West Coast Florida
Lucia di Lammermoor
Lucia di Lammermoor requires a soprano of the highest order; her mad scene is not for beginners and Kathleen Kim delivered the goods throughout the long very difficult role. The opening fountain scene, introduced by the famous harp solo fabulously played by Megan Levin is beautifully sung with endless legato. Ms. Kim is not a natural born actress, but with strong direction she can be very effective. Here, though she delivers a performance that draws its excitement from her singing, her acting could have had more definition. The mad scene in act three, which is what many people come to see, is beautifully delivered. Ms. Kim has a smallish coloratura soprano, best in its upper reaches. I was brought up in an era of bigger voiced singers specializing in this repertoire. The Met recently has fielded some singers who have not vocalized the part with nearly the excitement that Ms Kim does. Her interaction with the flute obbligato (played by Marie Tachouet) in the slow section is real virtuoso singing. The cabaletta rises to even more exciting heights as she tosses off d's, and e's above high C. At the performance I attended, the audience went wild. She is well matched by the Edgardo of Joshua Kohl, the most Italianate of the performance's voices. There is the right kind of heft or squillo in everything he sings. He also exhibits a firm legato which is a key ingredient for this part. Lee Poulis as Lucia's brother Enrico and Young-Bok Kim as tutor Raimondo fill out the household honorably, although the cutting of the scene between the two robs both roles of some of their importance.
Sarasota Opera offers traditional settings by Robert O'Hearn and costumes by Howard Tsvi Kaplan. Very traditional opera directing by Brian Robertson does not allow the story to catch fire dramatically. It is possible to follow the story, but the relationships remain generic when they might be more interesting if more specific. The result is a chance to hear a very decent live performance of a cornerstone of Italian Opera. One can obtain recordings with super star sopranos, several of whom made Lucia an important part of their repertoire, but it is not possible to duplicate the visceral excitement of live, as I mentioned before.

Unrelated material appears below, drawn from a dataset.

Relaxed structures from a DFT study of self-trapped holes (a peroxide at charge +2) in amorphous In-Zn oxide (In:Zn = 1:1)

They can include metastable forms and reference structures, such as a clean host or a free molecule. Learned potentials proposed many of the starting structures, and made any amorphous part.

A periodic cell (In36O90Zn36, charge +2), relaxed in r2SCAN:
162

Conductor Anthony Barrese leads a nice Italianate performance, with everything in place. The entire orchestra plays better than I have heard in medium sized European Opera companies, perhaps helped by years of training under Maestro di Renzi. The horns (Eric Bell, Lyndsie Wilson, and Mackenzie Merrill-Wick), very prominent in the openings of several scenes, play especially beautifully, and French Horns are not easy to play. This is a great chance to hear a very good performance of perhaps the best know bel canto opera in the repertoire.